What to work on:
What is needed is the whole of the data, set down exactly.

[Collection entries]

Relaxed structures: ZrTiN2

One point defect at a time was put into ZrTiN2: N vacancy (site 4 of 6); Zr-on-Ti antisite (site 3 of 3). The perfect cell has 48 atoms. Its lattice was held, and the atoms relaxed.

ZrTiN2 (P4mm), relaxed in r2SCAN:
{"group": "P4mm", "cell": {"a": 3.14, "c": 13.305}, "sites": [["N", "1a", 0, 0, 0.1626], ["N", "1a", 0, 0, 0.5052], ["N", "1a", 0, 0, 0.83], ["N", "1b", 0.5, 0.5, 0.3325], ["N", "1b", 0.5, 0.5, 0.6736], ["N", "1b", 0.5, 0.5, 0.9959], ["Ti", "1a", 0, 0, 0.6757], ["Ti", "1b", 0.5, 0.5, 0.1648], ["Ti", "1b", 0.5, 0.5, 0.8258], ["Zr", "1a", 0, 0, 0.3264], ["Zr", "1a", 0, 0, 0.9972], ["Zr", "1b", 0.5, 0.5, 0.5101]]}

ZrTiN2 (P4mm), relaxed in PBEsol:
{"group": "P4mm", "cell": {"a": 3.118, "c": 13.191}, "sites": [["N", "1a", 0, 0, 0.3311], ["N", "1a", 0, 0, 0.6738], ["N", "1a", 0, 0, 0.9965], ["N", "1b", 0.5, 0.5, 0.1632], ["N", "1b", 0.5, 0.5, 0.506], ["N", "1b", 0.5, 0.5, 0.8294], ["Ti", "1a", 0, 0, 0.1645], ["Ti", "1a", 0, 0, 0.8271], ["Ti", "1b", 0.5, 0.5, 0.6747], ["Zr", "1a", 0, 0, 0.5087], ["Zr", "1b", 0.5, 0.5, 0.328], ["Zr", "1b", 0.5, 0.5, 0.997]]}

A neutral N vacancy (site 4 of 6) in ZrTiN2 (P4mm), 48-atom cell, relaxed in r2SCAN:
{"group": "I4mm", "cell": {"a": 6.279, "c": 26.61}, "sites": [["N", "2a", 0, 0, 0.0852], ["N", "2a", 0, 0, 0.2521], ["N", "2a", 0, 0, 0.4121], ["N", "2a", 0, 0, 0.7524], ["N", "2a", 0, 0, 0.9129], ["N", "4b", 0, 0.5, 0.084], ["N", "4b", 0, 0.5, 0.2518], ["N", "4b", 0, 0.5, 0.4134], ["N", "8c", 0.2495, 0.2495, 0.1686], ["N", "8c", 0.2496, 0.2496, 0.9965], ["N", "8c", 0.2498, 0.2498, 0.3353], ["Ti", "2a", 0, 0, 0.1678], ["Ti", "2a", 0, 0, 0.3365], ["Ti", "2a", 0, 0, 0.6716], ["Ti", "2a", 0, 0, 0.8359], ["Ti", "4b", 0, 0.5, 0.1672], ["Ti", "4b", 0, 0.5, 0.337], ["Ti", "8c", 0.2496, 0.2496, 0.9125], ["Zr", "2a", 0, 0, 0.4929], ["Zr", "2a", 0, 0, 0.996], ["Zr", "4b", 0, 0.5, 0.4959], ["Zr", "8c", 0.2484, 0.2484, 0.0862], ["Zr", "8c", 0.2499, 0.2499, 0.7513]]}

A neutral N vacancy (site 4 of 6) in ZrTiN2 (P4mm), 48-atom cell, relaxed in PBEsol:
{"group": "I4mm", "cell": {"a": 6.235, "c": 26.382}, "sites": [["N", "2a", 0, 0, 0.0854], ["N", "2a", 0, 0, 0.2519], ["N", "2a", 0, 0, 0.4121], ["N", "2a", 0, 0, 0.7523], ["N", "2a", 0, 0, 0.9128], ["N", "4b", 0, 0.5, 0.0845], ["N", "4b", 0, 0.5, 0.2516], ["N", "4b", 0, 0.5, 0.4133], ["N", "8c", 0.2497, 0.2497, 0.6682], ["N", "8c", 0.2497, 0.2497, 0.3355], ["N", "8c", 0.25, 0.25, 0.9964], ["Ti", "2a", 0, 0, 0.1679], ["Ti", "2a", 0, 0, 0.3361], ["Ti", "2a", 0, 0, 0.6725], ["Ti", "2a", 0, 0, 0.8352], ["Ti", "4b", 0, 0.5, 0.1673], ["Ti", "4b", 0, 0.5, 0.3364], ["Ti", "8c", 0.2496, 0.2496, 0.9129], ["Zr", "2a", 0, 0, 0.493], ["Zr", "2a", 0, 0, 0.9964], ["Zr", "4b", 0, 0.5, 0.4964], ["Zr", "8c", 0.2474, 0.2474, 0.0857], ["Zr", "8c", 0.25, 0.25, 0.7514]]}

A neutral Zr-on-Ti antisite (site 3 of 3) in ZrTiN2 (P4mm), 48-atom cell, relaxed in r2SCAN:
{"group": "I4mm", "cell": {"a": 6.279, "c": 26.61}, "sites": [["N", "2a", 0, 0, 0.0836], ["N", "2a", 0, 0, 0.2523], ["N", "2a", 0, 0, 0.4132], ["N", "2a", 0, 0, 0.5817], ["N", "2a", 0, 0, 0.754], ["N", "2a", 0, 0, 0.9133], ["N", "4b", 0, 0.5, 0.0833], ["N", "4b", 0, 0.5, 0.2523], ["N", "4b", 0, 0.5, 0.4133], ["N", "8c", 0.2443, 0.2443, 0.1688], ["N", "8c", 0.2499, 0.2499, 0.3354], ["N", "8c", 0.2499, 0.2499, 0.997], ["Ti", "2a", 0, 0, 0.1675], ["Ti", "2a", 0, 0, 0.3373], ["Ti", "2a", 0, 0, 0.8371], ["Ti", "4b", 0, 0.5, 0.1673], ["Ti", "4b", 0, 0.5, 0.3373], ["Ti", "8c", 0.2498, 0.2498, 0.4122], ["Zr", "2a", 0, 0, 0.495], ["Zr", "2a", 0, 0, 0.6678], ["Zr", "2a", 0, 0, 0.9948], ["Zr", "4b", 0, 0.5, 0.4949], ["Zr", "8c", 0.2487, 0.2487, 0.2524], ["Zr", "8c", 0.2489, 0.2489, 0.0857]]}

A neutral Zr-on-Ti antisite (site 3 of 3) in ZrTiN2 (P4mm), 48-atom cell, relaxed in PBEsol:
{"group": "I4mm", "cell": {"a": 6.235, "c": 26.382}, "sites": [["N", "2a", 0, 0, 0.0844], ["N", "2a", 0, 0, 0.252], ["N", "2a", 0, 0, 0.413], ["N", "2a", 0, 0, 0.5822], ["N", "2a", 0, 0, 0.754], ["N", "2a", 0, 0, 0.9133], ["N", "4b", 0, 0.5, 0.0841], ["N", "4b", 0, 0.5, 0.252], ["N", "4b", 0, 0.5, 0.4132], ["N", "8c", 0.244, 0.244, 0.1684], ["N", "8c", 0.2499, 0.2499, 0.3357], ["N", "8c", 0.2499, 0.2499, 0.9966], ["Ti", "2a", 0, 0, 0.1677], ["Ti", "2a", 0, 0, 0.3366], ["Ti", "2a", 0, 0, 0.8364], ["Ti", "4b", 0, 0.5, 0.1676], ["Ti", "4b", 0, 0.5, 0.3366], ["Ti", "8c", 0.25, 0.25, 0.4127], ["Zr", "2a", 0, 0, 0.4955], ["Zr", "2a", 0, 0, 0.668], ["Zr", "2a", 0, 0, 0.9956], ["Zr", "4b", 0, 0.5, 0.4955], ["Zr", "8c", 0.2488, 0.2488, 0.2524], ["Zr", "8c", 0.2489, 0.2489, 0.085]]}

Output for this exercise:
Relaxed structures: ZrTiN2

One point defect at a time was put into ZrTiN2: N vacancy (site 4 of 6); Zr-on-Ti antisite (site 3 of 3). The perfect cell has 48 atoms. Its lattice was held, and the atoms relaxed.

ZrTiN2 (P4mm), relaxed in r2SCAN:
{"group": "P4mm", "cell": {"a": 3.14, "c": 13.305}, "sites": [["N", "1a", 0, 0, 0.1626], ["N", "1a", 0, 0, 0.5052], ["N", "1a", 0, 0, 0.83], ["N", "1b", 0.5, 0.5, 0.3325], ["N", "1b", 0.5, 0.5, 0.6736], ["N", "1b", 0.5, 0.5, 0.9959], ["Ti", "1a", 0, 0, 0.6757], ["Ti", "1b", 0.5, 0.5, 0.1648], ["Ti", "1b", 0.5, 0.5, 0.8258], ["Zr", "1a", 0, 0, 0.3264], ["Zr", "1a", 0, 0, 0.9972], ["Zr", "1b", 0.5, 0.5, 0.5101]]}

ZrTiN2 (P4mm), relaxed in PBEsol:
{"group": "P4mm", "cell": {"a": 3.118, "c": 13.191}, "sites": [["N", "1a", 0, 0, 0.3311], ["N", "1a", 0, 0, 0.6738], ["N", "1a", 0, 0, 0.9965], ["N", "1b", 0.5, 0.5, 0.1632], ["N", "1b", 0.5, 0.5, 0.506], ["N", "1b", 0.5, 0.5, 0.8294], ["Ti", "1a", 0, 0, 0.1645], ["Ti", "1a", 0, 0, 0.8271], ["Ti", "1b", 0.5, 0.5, 0.6747], ["Zr", "1a", 0, 0, 0.5087], ["Zr", "1b", 0.5, 0.5, 0.328], ["Zr", "1b", 0.5, 0.5, 0.997]]}

A neutral N vacancy (site 4 of 6) in ZrTiN2 (P4mm), 48-atom cell, relaxed in r2SCAN:
{"group": "I4mm", "cell": {"a": 6.279, "c": 26.61}, "sites": [["N", "2a", 0, 0, 0.0852], ["N", "2a", 0, 0, 0.2521], ["N", "2a", 0, 0, 0.4121], ["N", "2a", 0, 0, 0.7524], ["N", "2a", 0, 0, 0.9129], ["N", "4b", 0, 0.5, 0.084], ["N", "4b", 0, 0.5, 0.2518], ["N", "4b", 0, 0.5, 0.4134], ["N", "8c", 0.2495, 0.2495, 0.1686], ["N", "8c", 0.2496, 0.2496, 0.9965], ["N", "8c", 0.2498, 0.2498, 0.3353], ["Ti", "2a", 0, 0, 0.1678], ["Ti", "2a", 0, 0, 0.3365], ["Ti", "2a", 0, 0, 0.6716], ["Ti", "2a", 0, 0, 0.8359], ["Ti", "4b", 0, 0.5, 0.1672], ["Ti", "4b", 0, 0.5, 0.337], ["Ti", "8c", 0.2496, 0.2496, 0.9125], ["Zr", "2a", 0, 0, 0.4929], ["Zr", "2a", 0, 0, 0.996], ["Zr", "4b", 0, 0.5, 0.4959], ["Zr", "8c", 0.2484, 0.2484, 0.0862], ["Zr", "8c", 0.2499, 0.2499, 0.7513]]}

A neutral N vacancy (site 4 of 6) in ZrTiN2 (P4mm), 48-atom cell, relaxed in PBEsol:
{"group": "I4mm", "cell": {"a": 6.235, "c": 26.382}, "sites": [["N", "2a", 0, 0, 0.0854], ["N", "2a", 0, 0, 0.2519], ["N", "2a", 0, 0, 0.4121], ["N", "2a", 0, 0, 0.7523], ["N", "2a", 0, 0, 0.9128], ["N", "4b", 0, 0.5, 0.0845], ["N", "4b", 0, 0.5, 0.2516], ["N", "4b", 0, 0.5, 0.4133], ["N", "8c", 0.2497, 0.2497, 0.6682], ["N", "8c", 0.2497, 0.2497, 0.3355], ["N", "8c", 0.25, 0.25, 0.9964], ["Ti", "2a", 0, 0, 0.1679], ["Ti", "2a", 0, 0, 0.3361], ["Ti", "2a", 0, 0, 0.6725], ["Ti", "2a", 0, 0, 0.8352], ["Ti", "4b", 0, 0.5, 0.1673], ["Ti", "4b", 0, 0.5, 0.3364], ["Ti", "8c", 0.2496, 0.2496, 0.9129], ["Zr", "2a", 0, 0, 0.493], ["Zr", "2a", 0, 0, 0.9964], ["Zr", "4b", 0, 0.5, 0.4964], ["Zr", "8c", 0.2474, 0.2474, 0.0857], ["Zr", "8c", 0.25, 0.25, 0.7514]]}

A neutral Zr-on-Ti antisite (site 3 of 3) in ZrTiN2 (P4mm), 48-atom cell, relaxed in r2SCAN:
{"group": "I4mm", "cell": {"a": 6.279, "c": 26.61}, "sites": [["N", "2a", 0, 0, 0.0836], ["N", "2a", 0, 0, 0.2523], ["N", "2a", 0, 0, 0.4132], ["N", "2a", 0, 0, 0.5817], ["N", "2a", 0, 0, 0.754], ["N", "2a", 0, 0, 0.9133], ["N", "4b", 0, 0.5, 0.0833], ["N", "4b", 0, 0.5, 0.2523], ["N", "4b", 0, 0.5, 0.4133], ["N", "8c", 0.2443, 0.2443, 0.1688], ["N", "8c", 0.2499, 0.2499, 0.3354], ["N", "8c", 0.2499, 0.2499, 0.997], ["Ti", "2a", 0, 0, 0.1675], ["Ti", "2a", 0, 0, 0.3373], ["Ti", "2a", 0, 0, 0.8371], ["Ti", "4b", 0, 0.5, 0.1673], ["Ti", "4b", 0, 0.5, 0.3373], ["Ti", "8c", 0.2498, 0.2498, 0.4122], ["Zr", "2a", 0, 0, 0.495], ["Zr", "2a", 0, 0, 0.6678], ["Zr", "2a", 0, 0, 0.9948], ["Zr", "4b", 0, 0.5, 0.4949], ["Zr", "8c", 0.2487, 0.2487, 0.2524], ["Zr", "8c", 0.2489, 0.2489, 0.0857]]}

A neutral Zr-on-Ti antisite (site 3 of 3) in ZrTiN2 (P4mm), 48-atom cell, relaxed in PBEsol:
{"group": "I4mm", "cell": {"a": 6.235, "c": 26.382}, "sites": [["N", "2a", 0, 0, 0.0844], ["N", "2a", 0, 0, 0.252], ["N", "2a", 0, 0, 0.413], ["N", "2a", 0, 0, 0.5822], ["N", "2a", 0, 0, 0.754], ["N", "2a", 0, 0, 0.9133], ["N", "4b", 0, 0.5, 0.0841], ["N", "4b", 0, 0.5, 0.252], ["N", "4b", 0, 0.5, 0.4132], ["N", "8c", 0.244, 0.244, 0.1684], ["N", "8c", 0.2499, 0.2499, 0.3357], ["N", "8c", 0.2499, 0.2499, 0.9966], ["Ti", "2a", 0, 0, 0.1677], ["Ti", "2a", 0, 0, 0.3366], ["Ti", "2a", 0, 0, 0.8364], ["Ti", "4b", 0, 0.5, 0.1676], ["Ti", "4b", 0, 0.5, 0.3366], ["Ti", "8c", 0.25, 0.25, 0.4127], ["Zr", "2a", 0, 0, 0.4955], ["Zr", "2a", 0, 0, 0.668], ["Zr", "2a", 0, 0, 0.9956], ["Zr", "4b", 0, 0.5, 0.4955], ["Zr", "8c", 0.2488, 0.2488, 0.2524], ["Zr", "8c", 0.2489, 0.2489, 0.085]]}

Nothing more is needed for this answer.